Election 2010: Woman in Brown 'bigot' row not to vote

Gordon Brown talking to Gillian Duffy
Gordon Brown said he "profoundly regretted" his remarks

The woman at the centre of a media storm after being called "bigoted" by Gordon Brown has said she will not be voting for Labour or any party.

Gillian Duffy told the Mail on Sunday she felt sorry for Mr Brown after he made the unguarded remark, minutes after she confronted him in public.

Mr Brown later visited Mrs Duffy's home in Rochdale to express his regret.

Mrs Duffy said she accepted his apology but declined his invitation to shake hands with him in front of the cameras.

"He wanted me to go outside with him and shake his hands for the camera but I said no," she told the newspaper. "I didn't want that fuss."

Mr Brown's remarks - in which he described his discussion with Mrs Duffy on issues such as immigration and education as a "disaster" - were captured by a microphone he was still wearing.

'Sad not angry'

A life-long Labour supporter, Mrs Duffy said she was "shocked" by the episode and felt more "sad" than "angry" about what happened.

All she had done was "ask questions", she told the paper. "Does that make me a bigot?", she said.

He was smiling when he spoke to me but he was thinking that.
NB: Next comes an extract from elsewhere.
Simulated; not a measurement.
{"subject": "a clean grain boundary", "material": "Rh (fcc)", "boundary": "Σ51 (551)[1-10] symmetric tilt boundary", "method": "Plane-wave PAW DFT in our DFT code, at 0 K, without vibrations or spin–orbit coupling. The cell is a periodic bicrystal of 46 atoms, with two equivalent boundaries about 12 Å apart. r²SCAN relaxed its atoms (to 0.01 eV/Å, from a shaken start in place of the program's test for saddles) and its third vector, with the other two held at r²SCAN's bulk lattice. The boundary's energy is the bicrystal's excess over the perfect crystal, on the same k-points in the plane. The work of separation is the energy to part one boundary into two faces in the same repeat, so it has no plastic work and no larger reconstruction. The faces are as the cut leaves them, and may keep part of the boundary. r²SCAN relaxed the faces on a coarser mesh, and their energy is on the bicrystal's. The values in PBEsol and RPBE are single points on r²SCAN's structures, scaled evenly to each method's own bulk volume. The bicrystal's mesh has 128 k-points, a Gaussian smearing of 0.15 eV is extrapolated to none, and the smooth cutoff's middle is 450 eV in r²SCAN, 450 eV in PBEsol and 450 eV in RPBE. The search for lower electronic states was on for these energies.", "search": "Potentials only proposed the structures. 1,090 trials, many with annealing, varied the grains' slide and the boundary's number of atoms, in repeats of up to 2 coincidence cells. Most ran on the learned potential NEP89, and the learned potential PET-MAD ranked the best. The first two searches, which were independent, ended on the same energy. r²SCAN relaxed 3 candidates, and this is the lowest that ended soundly, or the simplest within 0.003 J/m² plus 0.7% of it. The cut is the weakest that the potential found among 24 flat and wavy ones, with the two weakest compared in r²SCAN.", "lab_check": "This sort missed its lab check, of clean boundaries in metals. The median of three of our higher-energy boundaries stood for a polycrystal. The energies were measured hot, and ours are at 0 K. Works of separation are unchecked.", "our_tests": "These are of samples from all our crystals. Of 62 boundaries searched again, about three times as long and from other seeds, 4 fell by 3 to 5% in energy and no other by over 1%. In 30, grains 1.7 times as thick changed the energy by 1.3% on average (at most 6.5%), and the excess volume by 0.03 Å (10% of its mean). In 11 others, chosen for their strained grains, grains 1.8 times as thick raised r²SCAN's energy by 2 to 15%. Relaxing 13 again, with no symmetry and the program's own tolerances and test for saddles, left 12 within 0.5%, while one grain of the other transformed. On six, VASP's r²SCAN was within 3% of our DFT code's in the work of separation, and in the energy within 4%, or 0.003 J/m² for a twin of 0.02.", "geometry": {"relation": "The upper grain is the lower one turned by 180° about the boundary's normal.", "disorientation_deg": 16.1, "lower_grain's_directions": {"x": "[1-10]", "y": "[1 1 -10]"}, "r²SCAN_lattice_constants_A": [3.801, 3.801, 3.801], "in_series": ["symmetric tilt about [1-10], at 163.9° (the tilt angle, which is 0° on (001))"]}, "boundary_energy_J_m2": {"r²SCAN": 1.31, "PBEsol": 1.466, "RPBE": 1.187}, "work_of_separation_J_m2": {"r²SCAN": 3.93, "PBEsol": 4.25, "RPBE": 3.07}, "agreement": "The methods agree on the sign of the boundary's energy, and span 21% of r²SCAN's value. The methods agree on the sign of the work of separation, and span 30% of r²SCAN's value.", "r²SCAN_form": {"about": "A bond joins atoms within 3.24 Å. An atom is disturbed if its nearest shells, of twelve or more atoms, lie, as a root mean square, over a tenth of the shortest bond from their places in either grain. A hole's radius is the distance from its middle to the nearest nucleus. Counts are for one boundary.", "excess_volume_A3_per_A2": 0.24, "repeat_in_coincidence_cells": 1, "repeat's_area_A2": 25.8, "the_boundary's_plane_is": "a mirror", "disturbed_atoms_per_nm2": 42.7, "net_bonds_missing_per_nm2": 27.1, "bonds_cut_in_separation_per_nm2": 42.7, "shortest_distances_A": {"bicrystal": {"Rh–Rh": 2.37}, "bulk": {"Rh–Rh": 2.69}}, "roomiest_hole's_radius_A": {"bicrystal": 2.05, "bulk": 1.9}}, "r²SCAN_sites": {"about": "The 7 most disturbed of the boundary's unlike sites, and then the bulk's.", "columns": ["element", "height_over_the_boundary_A", "in_each_repeat", "bonds", "shortest_bond_A", "mean_bond_A", "voronoi_volume_A3", "bader_charge_e"], "rows": [["Rh", 0.0, 1, 9, 2.37, 2.62, 14.6, 0.0], ["Rh", 0.0, 1, 8, 2.37, 2.62, 15.6, 0.05], ["Rh", 1.27, 2, 11, 2.54, 2.66, 13.9, 0.0], ["Rh", 2.28, 2, 11, 2.65, 2.68, 14.4, -0.02], ["Rh", 1.75, 2, 11, 2.56, 2.67, 13.9, -0.01], ["Rh", 0.0, 1, 13, 2.69, 2.76, 14.4, -0.03], ["Rh", 3.25, 2, 11, 2.66, 2.69, 14.5, 0.0], ["Rh", "bulk", null, 12, 2.69, 2.69, 13.7, 0.0]]}, "r²SCAN_other_forms": [{"repeat_in_coincidence_cells": 1, "boundary_energy_J_m2": 1.338, "excess_volume_A3_per_A2": 0.21}, {"repeat_in_coincidence_cells": 1, "boundary_energy_J_m2": 1.392, "excess_volume_A3_per_A2": 0.29}], "r²SCAN_structure": {"about": "The relaxed bicrystal, in Cartesian Å. One boundary lies at z = 12.49, and the other at about 0.", "cell": [[2.687, 0.0, 0.0], [-1.344, 9.596, 0.0], [0.0, 0.0, 24.971]], "atoms": ["Rh 0.00 1.95 0.00", "Rh 0.00 4.92 0.00", "Rh 1.34 9.18 0.00", "Rh 1.34 6.90 1.27", "Rh 1.34 3.26 1.75", "Rh 0.00 9.01 2.28", "Rh 0.00 5.27 2.82", "Rh 0.00 1.50 3.25", "Rh 1.34 7.34 3.90", "Rh 1.34 3.57 4.37", "Rh 0.00 9.43 4.90", "Rh 0.00 5.65 5.47", "Rh 0.00 1.87 5.95", "Rh 1.34 7.72 6.54", "Rh 1.34 3.94 7.02", "Rh 1.34 0.17 7.59", "Rh 0.00 6.03 8.11", "Rh 0.00 2.26 8.58", "Rh 1.34 8.10 9.24", "Rh 1.34 4.32 9.66", "Rh 1.34 0.59 10.21", "Rh 0.00 6.34 10.74", "Rh 0.00 2.70 11.22", "Rh 0.00 0.42 12.49", "Rh 1.34 7.65 12.49", "Rh 1.34 4.68 12.49", "Rh 0.00 2.70 13.75", "Rh 0.00 6.34 14.23", "Rh 1.34 0.59 14.76", "Rh 1.34 4.32 15.31", "Rh 1.34 8.10 15.73", "Rh 0.00 2.26 16.39", "Rh 0.00 6.03 16.86", "Rh 1.34 0.17 17.39", "Rh 1.34 3.94 17.95", "Rh 1.34 7.72 18.43", "Rh 0.00 1.87 19.02", "Rh 0.00 5.65 19.50", "Rh 0.00 9.43 20.07", "Rh 1.34 3.57 20.60", "Rh 1.34 7.34 21.07", "Rh 0.00 1.50 21.72", "Rh 0.00 5.27 22.15", "Rh 0.00 9.01 22.69", "Rh 1.34 3.26 23.23", "Rh 1.34 6.90 23.70"]}, "notes_on_the_results": {"doubts": ["In r²SCAN the cleaved cell is spin-polarised."]}, "run_times": ["search for the boundary's low forms, on the learned potential NEP89 (in LAMMPS) and the learned potential PET-MAD, 2 runs: 304 to 465 s each on 16 vCPUs (AMD EPYC, Intel Xeon).", "r²SCAN relaxation of the bulk, in our DFT code (1 atoms): 15 s on 16 vCPUs (AMD EPYC).", "r²SCAN relaxation of one form of the boundary, with single points of it and of the perfect crystal, in our DFT code, 3 runs (44 to 48 atoms): 104 to 161 s each on 16 vCPUs (AMD EPYC).", "r²SCAN single points of the bicrystal and the perfect crystal, in our DFT code, 3 runs (44 to 48 atoms): 651 to 694 s each on 16 vCPUs (AMD EPYC).", "search for the weakest cut, on the learned potential PET-MAD (46 atoms): 64 s on 16 vCPUs (AMD EPYC).", "r²SCAN relaxation and single point of the cleaved cell, in our DFT code, 2 runs (46 atoms): 1,299 to 3,118 s each on 16 vCPUs (AMD EPYC).", "PBEsol relaxation of the bulk, in our DFT code (1 atoms): 12 s on 16 vCPUs (AMD EPYC).", "PBEsol single points of the bicrystal and the perfect crystal, in our DFT code (23 atoms): 341 s on 16 vCPUs (AMD EPYC).", "PBEsol single point of the cleaved cell, in our DFT code (46 atoms): 256 s on 16 vCPUs (AMD EPYC).", "RPBE relaxation of the bulk, in our DFT code (1 atoms): 13 s on 16 vCPUs (AMD EPYC).", "RPBE single points of the bicrystal and the perfect crystal, in our DFT code (23 atoms): 306 s on 16 vCPUs (AMD EPYC).", "RPBE single point of the cleaved cell, in our DFT code (46 atoms): 222 s on 16 vCPUs (AMD EPYC)."]}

What else is he thinking when he smiles
Gillian Duffy

"If you are going to go and talk to people you should have answers, shouldn't you? You don't just go there and shake their hands and tell them how well they are doing."

She added: "He was smiling when he spoke to me but he was thinking that. What else is he thinking when he smiles."

Reflecting on Mr Brown's visit to her house, she said she had told him: "I'm sorry for you, Gordon, because you have more to lose than me. I'm very sorry that this has happened but it's you who's going to lose out not me."

After the incident, Mr Brown said he had "misunderstood" what Mrs Duffy had said and thought that she had been talking about sending students from Eastern Europe back home.

Mrs Duffy said she had never said anything of the kind.

She said she wished Mr Brown had never "bothered" coming to Rochdale in the first place.

'High price'

Immediately after she was told about Mr Brown's remarks, Mrs Duffy suggested she would not be voting Labour as she had previously intended.

She told the newspaper she could not "bring herself" to vote at all after what she had gone through.

I could tell from the tone of his voice when he called me that he had done something he felt mortified about
Sarah Brown

The interview is the first public comment she has made since the prime minister spent 40 minutes in her Rochdale home - ripping up his campaign schedule in the process.

After the incident, Mr Brown told Labour members that he "profoundly regretted" the remarks and has since acknowledged he has paid a "very high price" for them.

Writing in the Sunday Mirror, Sarah Brown said her husband would "forever regret" his remarks.

"I was not with Gordon at the time but I could tell from the tone of his voice when he called me that he had done something he felt mortified about," she said.

"If there is one thing everyone who knows him agrees on about Gordon, it is that he simply hates upsetting people.

"The idea that somebody would have been caused pain or embarrassment by something he had done is the sort of thing that goes right to the core of Gordon and I know that his apology came straight from the heart."